Never having to study for exams and doing okay in them. Afternoons filled with games and pretending to be one of the Power Rangers (Yellow Ranger!). Pepsi Cola game, Ola-Oli game, London Bridge is Falling Down. Cycling all over the neighbourhood and pretending that you're going on an adventure.

Like, music. The first time hearing Alanis' "You Oughta Know" over the radio, and how shocked we were that she said "fuck" (Are you thinking of me when you fuck her?). How upset I was when Take That disbanded and thought Robbie Williams was an absolute idiot for causing the break up. Falling in love with Nick Carter from the BSB and watching RIM Chart Show just to watch "We've Got it Goin' On".

Rick Dees Top 40! <3. When HITZ was just HITZ, not HITZ.FM. Kudsia, John Boy- loved them. Don't listen as much to the station anymore.

Like, hakuna matata, it means no worries.

Everyday is a winding road, I get a little bit closer.
Everyday is a faded sign, I get a little bit closer.
Feeeeeeling fine!

Sheryl Crow, Everyday is a Winding Road



Sunday July 4 2004 at 3.30pm, assignments are not finished, and mom's uncle passed away last night.

Yeah I want the 90s back.

(In the mean time, recommend me some songs that were popular back then. Itchy, want to download something.)

To bed, to bed.

Saturday, July 03, 2004
2:44 AM

This is the time of the night I like the most- 2 AM, where everything's just peaceful. My house is a fury of activity and noise most of the time. My dad has this annoying habit of acquiring a lot of IKEA stuff, which requires DIY. And DIY, my friends, is noisy. All the drilling, hammering and swearing makes me want to nail something into my ears. My brother is an obnoxious 17 year old with a loud taste in music (<3). My ma .. well, my ma is quiet, save the typical lectures. It was her birthday earlier tonight- lovely 47.
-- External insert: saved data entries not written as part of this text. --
Computed values

[DFT-LDA] Cu₃Sn (P6₃/mmc), neutral H in an interstitial position, periodic cell with 24 atoms: DOS within ~0.4 eV of EF = 0.261 states/eV per atom
[rev-vdW-DF2] CrPt3Se8 (P2/m): ΔHf = -0.4 eV atom⁻¹
[PBE+D2] NbMoSSe3 (P3m1): DOS within ~0.4 eV of EF = 0.388 states/eV per atom
[DFT-LDA] α-ThSi2-type LaSi₂ (I4₁/amd): DOS within ~0.4 eV of EF = 0.499 states/eV per atom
With rev-vdW-DF2, we obtain for ordered ZnZr₀.₅Ti₀.₅ in P4mm an electronic DOS in a window of about ±0.2 eV centered on the Fermi energy of 0.808 states/eV per atom and a ⟨vF⟩ of 3.024 10⁵ m/s.
Calculations on RuNi intermetallic in P4/nmm with HSE yield an electronic DOS in a window of about ±0.2 eV centered on the Fermi energy of 0.977 states/eV per atom and a ⟨vF⟩ of 4.903 10⁵ m/s.
Calculations on Pb2Si3C3 in Pm with r2SCAN+SOC yield an electronic DOS in a window of about ±0.2 eV centered on the Fermi energy of 0.281 states/eV per atom.
With optPBE-vdW, we obtain for Y₃ZnAl₂ intermetallic in P4/mmm (lattice parameters set to Sc₃ZnAl₂ values) an electronic DOS in a window of about ±0.2 eV centered on the Fermi energy of 0.468 states/eV per atom.
Calculations on CaZnSn intermetallic in P6₃/mmc with r2SCAN+SOC yield an electronic DOS in a window of about ±0.2 eV centered on the Fermi energy of 0.160 states/eV per atom.
Calculations on CdAuAgMgCa in C222₁ with HSE yield an electronic DOS in a window of about ±0.2 eV centered on the Fermi energy of 0.414 states/eV per atom.
With HSE, we obtain for rock-salt gallium(II) telluride in Fm3̄m (uniaxial strain ∥ [111]: -3%, transverse dimensions constant) an electronic DOS in a window of about ±0.2 eV centered on the Fermi energy of 0.375 states/eV per atom, a ⟨vF⟩ of 11.88 10⁵ m/s, an energy relative to the unstrained structure of 3.071 meV/atom and a uniaxial stress (tension positive) of -1.480 GPa.
With r²SCAN, we obtain for LaCo3Pd2 in Cmmm (-3% uniaxial strain along [010], other dimensions held) an electronic DOS in a window of about ±0.2 eV centered on the Fermi energy of 0.814 states/eV per atom, a spin polarization around the Fermi energy of -66.43 %, a largest on-site spin moment of 1.912 Bohr magnetons, an energy relative to the unstrained structure of 9.024 meV/atom and a uniaxial stress (tension positive) of -6.225 GPa.
With MS-PBEl, we obtain for gallium(III) arsenide (GaAs) in P4/nmm an electronic DOS in a window of about ±0.2 eV centered on the Fermi energy of 0.266 states/eV per atom and a ⟨vF⟩ of 4.345 10⁵ m/s.
With r²SCAN, we obtain for GaBAsSb in Pmm2 (1.5 GPa) an electronic DOS in a window of about ±0.2 eV centered on the Fermi energy of 0.028 states/eV per atom.
Calculations on Hf2MnVPt4 in Cmmm with BLYP+SOC yield an electronic DOS in a window of about ±0.2 eV centered on the Fermi energy of 0.897 states/eV per atom, a largest on-site spin moment of 3.279 Bohr magnetons and a maximum on-site orbital magnetic moment (absolute value) of 0.056 Bohr magnetons.
Calculations on LaRh2In2B in P4/mmm with LDA yield an electronic DOS in a window of about ±0.2 eV centered on the Fermi energy of 0.959 states/eV per atom.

She's ageing with grace, my ma. I do hope that grace is somehow hereditary. I don't ever want to grow into one of those mothers who are so caught up in the loss of their youth, that they dress like their teenaged daughter and wear about as much make-up. I see them all the time in malls. They're impossibly thin for someone with kids, and have cleavage that would put a 20 year-old to shame.

It's just wrong la. You should be beautiful in all ways at that age, not slutty. Isn't it fcking mad to have me, an 18 year old, wanting to go up to you and asking you to put a sweater on? What the hell, talk about a role reversal.

I'm not always this bitchy. :) Don't back away from me, pleeeeeease.

And:
Friday night was spent finishing up an assignment- the first out of three for the weekend, all due on Monday and Tuesday. This is all beginning to feel familiar again- college workload has just started to pile up. Watch this space for more college-related fun! Yesssss.

Archie is a jerk, I don't know why Betty puts up with him. She'll always come second to Veronica, god knows why.

Spiderman 2 was great.

I watched Sex and the City series finale earlier this week. OMG, cried like a kid whose icecream cone was stolen by an insecure 12 year-old. But it ends happy, so I'm glad.

I need to get some sleep because I have to wake up before noon for lunch tomorrow. And also because I will need it to protect self and friend (mainly self) from insane shopaholics in MNG.

Til then, goodbye to the week and goodnight to all.